When I accepted the Speaker’s gavel two years ago, women everywhere felt the marble ceiling had been shattered. Hillary Clinton’s historic campaign for the Presidency this year showed women everywhere that women are ready to lead our country.
But despite much progress, the struggle for equality in the workplace is far from over. More than 40 years after the passage of the Equal Pay Act and Title VI, women continue to be paid less for doing the same job as their male colleagues. This wage disparity costs women, and their families, anywhere from $400,000 to $2 million in lost wages over a lifetime. Lilly Ledbetter was paid less than her male counterparts at the Goodyear factory in Alabama where she worked for 19 years, simply because she is a woman. A jury sided with Ledbetter, but the Supreme Court overturned the verdict. The Lilly Ledbetter Fair Pay Act helps ensure all workers who have been discriminated against in the workplace get their day in court.
The second bill passed today, the Paycheck Fairness Act, helps women and families by strengthening the 1963 Equal Pay Act, ensuring that employers cannot avoid responsibility for discriminating on the basis of gender. As millions of American women struggle in today’s economy, equal pay for equal work is often about daily survival for families. Single women who are heads of their household are twice as likely to be in poverty as single men, and closing the wage gap will help women become more financially secure, especially in retirement.
For more than a decade, Congresswoman Rosa DeLauro of Connecticut fought to pass the Paycheck Fairness Act, but it took Democrats assuming control of Congress in 2006 for the bill to be given a hearing. Both of today’s bills were passed in the last Congress, but were blocked by Senate Republicans. Now, the Senate has a second opportunity and I urge you to contact your Senators to tell them how critical this legislation is to you.

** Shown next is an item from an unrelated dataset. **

trigonal ordered Ba₀.₅Ca₀.₅ZnGa (P3̄m1, No. 164) was studied in ML-r2SCAN, where its volume per atom equals 24.1 Å3/atom. triclinic Bi1 Mo1 S6 Zn2 (P1, No. 1) was studied in ML-r2SCAN, where its volume per atom equals 22.4 Å3/atom. triclinic Ag1 Bi1 S1 Se1 (P1̄, No. 2) was studied in ML-r2SCAN, where its volume per atom equals 24.9 Å3/atom. PuWI4Br2O14 (Cc) was studied in ML-r2SCAN+U+rVV10, where its volume per atom equals 16.3 Å3/atom. Within ML-r2SCAN, orthorhombic Ca1 V1 Zn2 (Pmn2₁, No. 31) is found to have a volume per atom of 19.7 Å3/atom. Within ML-r2SCAN+rVV10, Ge4SnTe6 (Cc) is found to have a volume per atom of 31.8 Å3/atom. Within ML-r2SCAN, monoclinic H3 In4 N3 (C2/m, No. 12) is found to have a volume per atom of 14.3 Å3/atom. Within ML-r2SCAN+U, NaMnHf2F11 (P-1) is found to have a volume per atom of 14.6 Å3/atom. Within ML-r2SCAN, tetragonal F4 H1 Hg1 (I4/mcm, No. 140) is found to have a volume per atom of 12.7 Å3/atom. Within ML-r2SCAN, tetragonal Ho4 O7 Te2 U1 (I4/mmm, No. 139) is found to have a volume per atom of 16.6 Å3/atom. rhombohedral ordered Ba₀.₈Ca₀.₂ZrO₃ (R3̄m, No. 166) was studied in ML-r2SCAN, where its volume per atom equals 14.6 Å3/atom. cubic Cu4 Sr1 Tl1 (F4̄3m, No. 216) was studied in ML-PBEsol, where its volume per atom equals 16.5 Å3/atom.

Today’s bills are only the beginning of this exciting era of change. Next week, the House will take up key legislation to bring health insurance to more than 10 million American children, legislation that was vetoed twice by President Bush. Pay equity, fairness to women in the workplace, the Lilly Ledbetter Act, these are our priorities. This Congress has heard the message of change in the election. This Congress knows the needs of America’s women. This Congress has begun and will continue to act decisively on behalf of America’s working families.